Juan: My collaboration with Paula has developed alongside our friendship. Not long ago, translation was often limited to the works of deceased authors. Today, the translation of contemporary poetry is increasingly common—and vital. Many poets now see their work published in multiple languages and take part in international festivals, a trend that reflects the global reach of poetry.

When a poem is translated, the process depends greatly on the poet’s involvement. If you know the language, you work closely with the translator. If not, you trust that the translator will remain faithful to your voice and vision. I feel very fortunate that Paula and I have spent countless hours together on this project—reviewing, discussing, and fine-tuning every line until we both felt completely satisfied.

I always know when Paula is truly moved by a poem—she gets goosebumps. That’s when I know we’ve done something right.

Paula: (Yeah, that goosebump part is absolutely true.)


As past participants, how does it feel to be coming to Winter Wheat as a reader this year?
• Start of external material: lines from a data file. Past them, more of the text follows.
First-principles data

orthorhombic TaWMo<sub>4</sub>RuIr [Pmm2] | r2SCAN meta-GGA | transverse acoustic velocity v<sub>T</sub> in polycrystalline form 2.950 km s⁻¹ | θ<sub>D</sub> from the mean sound velocity 393.5 K
monoclinic Mg<sub>2</sub>MnCdS<sub>2</sub>Te<sub>2</sub> [Cm] | SevenNet-0 (machine-learned potential) | transverse acoustic velocity v<sub>T</sub> in polycrystalline form 1.752 km s⁻¹ | θ<sub>D</sub> from the mean sound velocity 192.7 K
orthorhombic ordered Zn<sub>0.375</sub>Cd<sub>0.625</sub>Se<sub>0.125</sub>Te<sub>0.875</sub> [Pmm2] | Stillinger-Weber (force field) | transverse acoustic velocity v<sub>T</sub> in polycrystalline form 1.929 km s⁻¹ | θ<sub>D</sub> from the mean sound velocity 204.4 K
triclinic Al<sub>3</sub>Sc<sub>6</sub>In<sub>2</sub>GaN<sub>12</sub> [P-1] | PET-OMat-S (machine-learned potential) | transverse acoustic velocity v<sub>T</sub> in polycrystalline form 4.686 km s⁻¹ | θ<sub>D</sub> from the mean sound velocity 699.4 K
Mg2InRu3Co6C3 [C2/m] | PET-OMat-S (machine-learned potential) | transverse acoustic velocity v<sub>T</sub> in polycrystalline form 3.755 km s⁻¹ | θ<sub>D</sub> from the mean sound velocity 544.7 K
monoclinic Y<sub>4</sub>Lu<sub>4</sub>C<sub>3</sub>N [C2/m] | PET-MAD-S 1.6 (machine-learned potential) | transverse acoustic velocity v<sub>T</sub> in polycrystalline form 2.177 km s⁻¹ | θ<sub>D</sub> from the mean sound velocity 258.2 K
monoclinic Fe<sub>2</sub>BiSb<sub>3</sub>F<sub>16</sub> [Cm] | PET-OMat-S (machine-learned potential) | transverse acoustic velocity v<sub>T</sub> in polycrystalline form 1.828 km s⁻¹ | θ<sub>D</sub> from the mean sound velocity 242.8 K
tetragonal ordered LiMg<sub>0.25</sub>Zn<sub>0.25</sub>Cd<sub>0.5</sub>As [I-42m] | PET-MAD-S 1.6 (machine-learned potential) | transverse acoustic velocity v<sub>T</sub> in polycrystalline form 2.870 km s⁻¹ | θ<sub>D</sub> from the mean sound velocity 351.4 K
orthorhombic La<sub>4</sub>SbSe<sub>2</sub>S [Fmmm] | PET-MAD-S 1.6 (machine-learned potential) | transverse acoustic velocity v<sub>T</sub> in polycrystalline form 2.313 km s⁻¹ | θ<sub>D</sub> from the mean sound velocity 249.1 K
Ba2Sr4N3H3 [C2/m] | PET-OMAD-S (machine-learned potential) | transverse acoustic velocity v<sub>T</sub> in polycrystalline form 2.022 km s⁻¹ | θ<sub>D</sub> from the mean sound velocity 245.7 K
orthorhombic Pd<sub>10</sub>Au<sub>2</sub>InBi<sub>3</sub> [Pmmm] | PET-OMAD-S (machine-learned potential) | transverse acoustic velocity v<sub>T</sub> in polycrystalline form 1.641 km s⁻¹ | θ<sub>D</sub> from the mean sound velocity 214.8 K
monoclinic Cd<sub>4</sub>ZnHgSe<sub>5</sub>Te [Cm] | Stillinger-Weber (force field) | transverse acoustic velocity v<sub>T</sub> in polycrystalline form 2.112 km s⁻¹ | θ<sub>D</sub> from the mean sound velocity 231.3 K
monoclinic Ag<sub>2</sub>Al<sub>2</sub>SO<sub>3</sub> [C2] | r2SCAN meta-GGA | transverse acoustic velocity v<sub>T</sub> in polycrystalline form 2.360 km s⁻¹ | θ<sub>D</sub> from the mean sound velocity 324.2 K
triclinic CuAg<sub>3</sub>Cd<sub>2</sub>Ge<sub>2</sub>S<sub>2</sub>Te<sub>6</sub> [P1] | MACE-MPA-0 (machine-learned potential) | transverse acoustic velocity v<sub>T</sub> in polycrystalline form 1.479 km s⁻¹ | θ<sub>D</sub> from the mean sound velocity 159.8 K
CsRbMgI4 [I4mm, No. 107] | PET-OMAD-S (machine-learned potential) | transverse acoustic velocity v<sub>T</sub> in polycrystalline form 0.995 km s⁻¹ | θ<sub>D</sub> from the mean sound velocity 94.76 K
monoclinic ordered Mg<sub>0.25</sub>Hg<sub>0.25</sub>Zn<sub>0.5</sub>Te<sub>0.5</sub>Se<sub>0.5</sub> [C2] | PET-OMat-S+D3(BJ) (machine-learned potential) | transverse acoustic velocity v<sub>T</sub> in polycrystalline form 1.767 km s⁻¹ | θ<sub>D</sub> from the mean sound velocity 194.7 K
monoclinic ordered In<sub>0.5</sub>Ga<sub>0.5</sub>AlO<sub>3</sub> [C2/c] | GGA-PBEsol | transverse acoustic velocity v<sub>T</sub> in polycrystalline form 3.575 km s⁻¹ | θ<sub>D</sub> from the mean sound velocity 523.0 K
cubic Pd<sub>3</sub>PtSn<sub>8</sub> [Pm-3m] | PET-MAD-S 1.6 (machine-learned potential) | transverse acoustic velocity v<sub>T</sub> in polycrystalline form 1.540 km s⁻¹ | θ<sub>D</sub> from the mean sound velocity 182.2 K
tetragonal ordered Ta<sub>0.75</sub>Nb<sub>0.25</sub>W [I4mm] | PET-OMat-S (machine-learned potential) | transverse acoustic velocity v<sub>T</sub> in polycrystalline form 2.104 km s⁻¹ | θ<sub>D</sub> from the mean sound velocity 273.5 K
orthorhombic Y<sub>7</sub>Ni<sub>2</sub>TeSe [Imm2] | PET-OMat-S (machine-learned potential) | transverse acoustic velocity v<sub>T</sub> in polycrystalline form 2.377 km s⁻¹ | θ<sub>D</sub> from the mean sound velocity 267.8 K
orthorhombic AgAuCu<sub>4</sub>Ga<sub>2</sub>Te<sub>8</sub> [Imm2] | MACE-MPA-0 (machine-learned potential) | transverse acoustic velocity v<sub>T</sub> in polycrystalline form 1.533 km s⁻¹ | θ<sub>D</sub> from the mean sound velocity 167.8 K
Sc4SnSe2S [Imma] | PET-MAD-S 1.6 (machine-learned potential) | transverse acoustic velocity v<sub>T</sub> in polycrystalline form 2.869 km s⁻¹ | θ<sub>D</sub> from the mean sound velocity 343.4 K
monoclinic ordered Ge<sub>0.5</sub>Sn<sub>0.5</sub>Se<sub>0.125</sub>S<sub>0.375</sub>Te<sub>0.5</sub> [Pm] | PET-OMAD-S (machine-learned potential) | transverse acoustic velocity v<sub>T</sub> in polycrystalline form 1.865 km s⁻¹ | θ<sub>D</sub> from the mean sound velocity 210.7 K
Zn3CdHg2S6 [P1] | PET-OMat-S (machine-learned potential) | transverse acoustic velocity v<sub>T</sub> in polycrystalline form 2.057 km s⁻¹ | θ<sub>D</sub> from the mean sound velocity 240.7 K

How might that experience feel different for you?

Paula: Well, I can say for myself that I’m thrilled, as I last read in Prout Chapel as an MFA student in 1995 and 1996. I was focused on fiction at the time and read both years with poet Tania Runyan, who is still a close friend. So to come back as an invited guest reader, and as a poet, and as part of a translation project, is deeply meaningful. It’s an honor to have been invited back to read, and it’s humbling to think of all the ways my work as a writer has changed in nearly 30 years!
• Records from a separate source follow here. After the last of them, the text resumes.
CoAl (cobalt aluminide) (R-3m), (0001)-plane biaxial strain: +0.5% by LDA -> density of states within about 0.2 eV of the Fermi energy 0.918 states/eV per atom, Fermi velocity averaged over the Fermi surface 2.553 10⁵ m/s, spin polarization near E_F -39.38 %, largest single-site spin moment (m_max) 1.253 μ_B
AlTa3C2 (P63/mmc), -1.5% [0001] uniaxial strain by r²SCAN -> density of states within about 0.4 eV of the Fermi energy 0.186 states/eV per atom, energy difference ΔE with respect to the unstrained lattice 3.387 meV atom⁻¹, longitudinal stress in uniaxial tension (+) or compression (−) -5.318 GPa
beta-HGaO2 (Pmn21) by PBEsol -> volume 7.8 Å3/atom [measured: HGaO2 (Pnma): volume = 8.19 Å³/atom (diffraction)]
SnGe2Si2 (Cm), +0.5% biaxial strain in the (001) plane by SevenNet-0 (machine-learned potential) -> volume 24.5 Å3/atom
Au3In4Sn2 (P-3m1), +1.5% uniaxial strain along [0001] by r²SCAN -> ⟨ε_⊥⟩ -0.532 %
cubic perovskite cesium tin tribromide by HSE06@PBE -> theoretical min. direct gap 0.785 eV
SnInSc6C2 (Fm-3m), -2% [110] uniaxial strain by PBE -> volume 18.4 Å3/atom
HgSO4 (F-43m) by HSE06 -> theoretical band gap 3.68 eV [measured: HgSO4 (Pmn21): band gap = 4.13 eV (298 K, UV-Vis-NIR transmittance)]
Ti2WHfSi4 (Pm), +1% [010] uniaxial strain by PBEsol -> maximum distance from Si to its first-shell neighbors 2.801 Å, ⟨ε_⊥⟩ -0.335 %
NiMnCoFe3 (P4mm) by optB88-vdW (remark: doubtful) -> net magnetization 0.86 μB/atom
CaAl2HfO6 (Imm2), +2.4% uniaxial strain along [100] by HSE06@PBE -> theoretical band gap 6.00 eV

Juan: It’s an honor—one I will always cherish—to have been invited to Winter Wheat. It’s a meaningful opportunity to engage with both regional and national writers, to learn from their work, and to share my own.

As a poet who writes primarily in Spanish, my mother tongue, I’m aware that language can sometimes limit access to new readers. But translation changes that. It opens doors, allowing English-speaking readers to connect with and appreciate my poetry.
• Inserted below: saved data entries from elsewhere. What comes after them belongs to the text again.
Computed values

r2SCAN+rVV10 gives CuSnBr3 [No. 12] an electron effective mass at 4° from the a axis of 0.43 m0, an effective mass of electrons along the crystallographic b axis of 0.73 m0 and an electron effective mass at 4° from the normal to the ab plane of 11 m0.
r2SCAN+rVV10 predicts that DyCo(CN)6·4H2O [No. 63] has an electron m* (∥ c) of 15 m0, an effective mass of electrons along the crystallographic b axis of 22 m0 and a conduction-band effective mass along a of 36 m0.
r2SCAN+U gives orthorhombic NdCrO3 an effective mass of electrons along the crystallographic b axis of 0.89 m0, an electron m* (∥ c) of 1.3 m0 and a conduction-band effective mass along a of 1.3 m0.
r2SCAN+rVV10 gives CsLaZnSe3 [No. 63] a conduction-band effective mass along a of 0.26 m0, an electron m* (∥ c) of 0.39 m0 and an effective mass of electrons along the crystallographic b axis of 0.99 m0.
r²SCAN gives LaY15O24 [No. 5] an electron effective mass at 17° from the a axis of 0.60 m0, an effective mass of electrons along the crystallographic b axis of 0.61 m0 and an electron effective mass at 17° from the normal to the ab plane of 0.62 m0.
r²SCAN predicts that NaAc4AuO8 [No. 65] has a conduction-band effective mass along a of 0.56 m0 and an electron m* (∥ c) of 0.57 m0.
r2SCAN+U predicts that Sr2CrSbO6 [C2/m] has a m_n* at 9° to the bc-plane normal of 0.68 m0, an effective mass of electrons along the crystallographic b axis of 0.74 m0 and a conduction-band effective mass at 9° from the c axis of 0.76 m0.
r2SCAN+rVV10 predicts that C5H11N13O7 [No. 2] has an electron effective mass m* along a direction tilted 22° from the reciprocal axis b* of 7.6 m0, an electron effective mass m_e* at 26° to [111] of 19 m0 and an electron effective mass m_e* at 15° to [10−1] of 33 m0.
r2SCAN+U+rVV10 gives Ti3Br7Cl [Cm] a conduction-band effective mass along a of 1.6 m0 and an effective mass of electrons along the crystallographic b axis of 8.1 m0.
r²SCAN predicts that RbRa2AtO6 [No. 148] has an effective mass of electrons in the (001) plane of 0.66 m0 and an electron m* (∥ c) of 0.72 m0.
r2SCAN+U predicts that CuMg14NiO16 [Pmmm] has a conduction-band effective mass along a of 1.0 m0 and an effective mass of electrons along the crystallographic b axis of 17 m0.
r2SCAN+rVV10 predicts that LiAl2(OH)6Br [No. 193] has an effective mass of electrons in the (001) plane of 0.47 m0 and an electron m* (∥ c) of 0.57 m0.
r2SCAN+rVV10 gives GaAl2Te3 [No. 12] an effective mass of electrons along the crystallographic b axis of 0.20 m0, an electron effective mass m_e* at 19° to [101] of 0.32 m0 and an electron effective mass m_e* at 10° to [10−1] of 0.59 m0.
r2SCAN+rVV10 gives In2GaAlS4 [No. 82] an effective mass of electrons in the (001) plane of 0.37 m0 and an electron m* (∥ c) of 0.47 m0.
r²SCAN predicts that NaIrAsO6 [No. 163] has an effective mass of electrons in the (001) plane of 1.2 m0.
r2SCAN+rVV10 predicts that BaHgGeSe4 [No. 40] has an electron m* (∥ c) of 0.42 m0, a conduction-band effective mass along a of 0.44 m0 and an effective mass of electrons along the crystallographic b axis of 0.61 m0.
r2SCAN+rVV10 gives MgCdTe2 [R3m] an effective mass of electrons in the (001) plane of 0.14 m0 and an electron m* (∥ c) of 0.18 m0.
r2SCAN+rVV10 predicts that Cs2Li2PaSe4 [No. 12] has an effective mass of electrons along the crystallographic b axis of 3.2 m0 and an electron m* (∥ c) of 12 m0.
r2SCAN+rVV10 gives C18H10BF2N3 [No. 2] an electron effective mass m_e* at 15° to [11−1] of 1.7 m0, a m_n* at 25° to the bc-plane normal of 4.5 m0 and an electron effective mass m_e* at 21° to [011] of 6.2 m0.
r2SCAN+rVV10 predicts that K2GaI5 [I4mm] has an effective mass of electrons in the (001) plane of 0.37 m0 and an electron m* (∥ c) of 1.3 m0.
r²SCAN predicts that RhRuTaO6 [No. 102] has an effective mass of electrons in the (001) plane of 6.8 m0 and an electron m* (∥ c) of 6.4 m0.
r²SCAN gives RbNa3Li12Si4O16 [No. 87] an effective mass of electrons in the (001) plane of 0.55 m0 and an electron m* (∥ c) of 0.58 m0.
r2SCAN+rVV10 predicts that Ag3BiSe3 [No. 161] has an effective mass of electrons in the (001) plane of 0.37 m0 and an electron m* (∥ c) of 0.49 m0.
r2SCAN+rVV10 gives Ca3GeSe4 [No. 25] an electron m* (∥ c) of 0.23 m0, a conduction-band effective mass along a of 0.36 m0 and an effective mass of electrons along the crystallographic b axis of 5.6 m0.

I was genuinely thrilled to learn I’d been invited as a guest reader, alongside my friend, poet, and translator Paula J. Lambert. It feels like a living testament to the idea that poetry—shared across borders and languages—can make the world a better place.

Winter Wheat offers a moment to connect with other poets, to explore new paths, and to feel welcomed by the vibrant Ohio poetry community.


Can you speak to your experiences at Winter Wheat? What have you encountered/experienced? What has kept you returning? 

Paula: I’ve heard so many extraordinary writers at Winter Wheat! Tyehimba Jess was a favorite, when Leadbelly was brand-new. That was a favorite poetry collection for so many years. Carl Phillips was just lovely, as was Camille Dungy. Allison Joseph…so many great writers and readers. For a while, several years after I graduated from the program, I came back to BGSU to teach, so it was easy to attend, and it always felt like a reunion of sorts, as many former students and faculty would come to town for it. In recent years, I’ve tried to come up more often again and though I recognize fewer attendees each time, it’s always great to meet new people, and it’s interesting to see what the current MFA students especially are interested in and wanting to teach. And of course it’s been a chance to think through whatever new project I’m working on, as when Juan and I together taught a workshop on the long poem. At the time, I was writing very, very long poems, and Juan and I had just started working on his manuscript, which is made up of short poems but together tell a single, long story. Teaching is always a wonderful discovery process as, if you’re going about it right, it makes you think hard, in explaining to someone else, about what exactly you’re doing and why. And of course you learn so much from your students in the questions they ask and what they share of the projects they’re working on. I think all writing, ultimately, and even all teaching, is at its core collaborative. It’s a discovery process for everyone.

Juan: Paula and I first participated in Winter Wheat two years ago. At that time, we presented some of our initial translations and reflected on the fresh, unfolding experience of co-creation. It is a true joy to return as invited guests—to share what has happened since, how the manuscript has evolved, and what we envision for the future of El camino que lleva nuestros nombres / The Path that Carries Our Names.

Winter Wheat has become, for us, a kind of homecoming—a return to the wellspring of language and creative energy. Like going back to the well to draw water, we return in search of poetry—expecting it, welcoming it, dreaming it.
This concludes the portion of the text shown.